Exercise
Taking the line with "[10⁵ m/s] |" as the first and the line with "of -1.12 eV/atom." as the last, set down exactly every line in that range from the entries below, and no more.

Provided records
• • •

First-principles data

| compound | space group | system | theory | near-Fermi-level density of states (DOS, window half-width ≈ 0.2 eV) [states/eV per atom] | mean Fermi velocity ⟨vF⟩ [10⁵ m/s] |
|---|---|---|---|---|---|
| Ni₃Ba | R3̄m, rhombohedral | ε_biax = +3% in the (0001) plane | TM | 1.006 | 2.634 |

Ba2N4Nb5O5 (P4/mmm, tetragonal) by r²SCAN → atomic volume 13.6 Å^3/atom
AlGeNd (I4_1md, tetragonal) by r²SCAN → atomic volume 22.3 Å^3/atom
Cl4I2Pb3 (R-3m, rhombohedral) by DD-r²SCANH with spin-orbit coupling → bandgap difference (lowest direct − fundamental, DD-r2SCANH) 0.00 eV
hexagonal germanium selenide by r²SCAN+rVV10 → enthalpy of formation -0.24 eV/atom [experimental value: GeSe (Pnma): formation enthalpy = -50.3 kJ/mol, or -0.26066 eV/atom (298.15 K)]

With PBEsol, we obtain for FrK3Br4 [Cmmm] a lowest Γ-point phonon frequency excluding acoustic modes (imaginary reported as negative) of 30.09 cm^-1, a mean electronic dielectric constant ε$_{∞}$ of 2.672 and a mean long-wavelength refractive index of 1.635.
In the lab, unstrained LaFeO3 (orthorhombic perovskite, Pnma) shows a saturation moment per atom of 0.0088 μB (single crystal, in a saturating field, weak ferromagnetic moment of canted antiferromagnet, bulk). With r2SCAN+rVV10, we obtain for rhombohedral LaFeO$_{3}$ (+2.4% biaxial strain in the (0001) plane, other dimensions held) a magnetic moment per atom of 1.00 μB/atom.
Measurements on KBiSe2 (R-3m) find a volume of 30.22 Å³/atom (298 K, diffraction). With PBEsol, we obtain for KBiSe$_{2}$ [R3m, no. 160] an average volume per atom of 30.0 Å^3/atom.
Calculations on ordered Ga$_{0.5}$Al$_{0.5}$As$_{0.75}$Sb$_{0.25}$ [Cmm2, no. 35] with PBEsol+D3(BJ) (remark: doubtful: it includes the strain energy of another functional's geometry) yield an E$_{form}$ of -0.22 eV/atom.
Calculations on ordered TiS$_{0.5}$Se$_{1.25}$Te$_{0.25}$ [P3m1, no. 156] with rVV10 yield an E$_{form}$ of -1.12 eV/atom.
Calculations on MgMoRu$_{2}$ [P4/mmm, no. 123] with optB88-vdW (remark: doubtful: it includes the strain energy of another functional's geometry) yield an E$_{form}$ of -0.08 eV/atom.
With PBEsol, we obtain for KAsTe2 [R3m] (remark: doubtful) a mean electronic dielectric constant ε$_{∞}$ of 16.48 and a mean long-wavelength refractive index of 4.059.
Calculations on Cs2MgI2Cl2 [I4/mmm] with BLYP+D3(BJ) yield an E$_{form}$ of -2.09 eV/atom.
With PET-MAD-S 1.6 (machine-learned potential), we obtain for Ra4AsP3H4 [R3m] an E$_{form}$ of -0.71 eV/atom.
With PET-OMat-S+D3(BJ) (machine-learned potential), we obtain for ordered KLiMg$_{0.5}$Zn$_{0.5}$Te$_{2}$ [Cm, no. 8] a v$_{t}$ (polycrystal) of 1.925 km s⁻¹ and a Θ$_{D}$ (elastic) of 206.7 K.
With LDA, we obtain for CuInSb [Fmmm, no. 69] a density of states N(E) averaged over approximately E$_{F}$ ± 0.2 eV of 0.375 states/eV per atom.
Calculations on PbB2SiO6 [R-3] (on the lattice of PbB2GeO6) with r2SCAN yield a lowest Γ-point phonon frequency excluding acoustic modes (imaginary reported as negative) of 69.60 cm^-1, a mean electronic dielectric constant ε$_{∞}$ of 3.655, a mean long-wavelength refractive index of 1.912 and a Δn (n$_{e}$ − n$_{o}$) of -0.046.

• • •

Written solution
| compound | space group | system | theory | near-Fermi-level density of states (DOS, window half-width ≈ 0.2 eV) [states/eV per atom] | mean Fermi velocity ⟨vF⟩ [10⁵ m/s] |
|---|---|---|---|---|---|
| Ni₃Ba | R3̄m, rhombohedral | ε_biax = +3% in the (0001) plane | TM | 1.006 | 2.634 |

Ba2N4Nb5O5 (P4/mmm, tetragonal) by r²SCAN → atomic volume 13.6 Å^3/atom
AlGeNd (I4_1md, tetragonal) by r²SCAN → atomic volume 22.3 Å^3/atom
Cl4I2Pb3 (R-3m, rhombohedral) by DD-r²SCANH with spin-orbit coupling → bandgap difference (lowest direct − fundamental, DD-r2SCANH) 0.00 eV
hexagonal germanium selenide by r²SCAN+rVV10 → enthalpy of formation -0.24 eV/atom [experimental value: GeSe (Pnma): formation enthalpy = -50.3 kJ/mol, or -0.26066 eV/atom (298.15 K)]

With PBEsol, we obtain for FrK3Br4 [Cmmm] a lowest Γ-point phonon frequency excluding acoustic modes (imaginary reported as negative) of 30.09 cm^-1, a mean electronic dielectric constant ε$_{∞}$ of 2.672 and a mean long-wavelength refractive index of 1.635.
In the lab, unstrained LaFeO3 (orthorhombic perovskite, Pnma) shows a saturation moment per atom of 0.0088 μB (single crystal, in a saturating field, weak ferromagnetic moment of canted antiferromagnet, bulk). With r2SCAN+rVV10, we obtain for rhombohedral LaFeO$_{3}$ (+2.4% biaxial strain in the (0001) plane, other dimensions held) a magnetic moment per atom of 1.00 μB/atom.
Measurements on KBiSe2 (R-3m) find a volume of 30.22 Å³/atom (298 K, diffraction). With PBEsol, we obtain for KBiSe$_{2}$ [R3m, no. 160] an average volume per atom of 30.0 Å^3/atom.
Calculations on ordered Ga$_{0.5}$Al$_{0.5}$As$_{0.75}$Sb$_{0.25}$ [Cmm2, no. 35] with PBEsol+D3(BJ) (remark: doubtful: it includes the strain energy of another functional's geometry) yield an E$_{form}$ of -0.22 eV/atom.
Calculations on ordered TiS$_{0.5}$Se$_{1.25}$Te$_{0.25}$ [P3m1, no. 156] with rVV10 yield an E$_{form}$ of -1.12 eV/atom.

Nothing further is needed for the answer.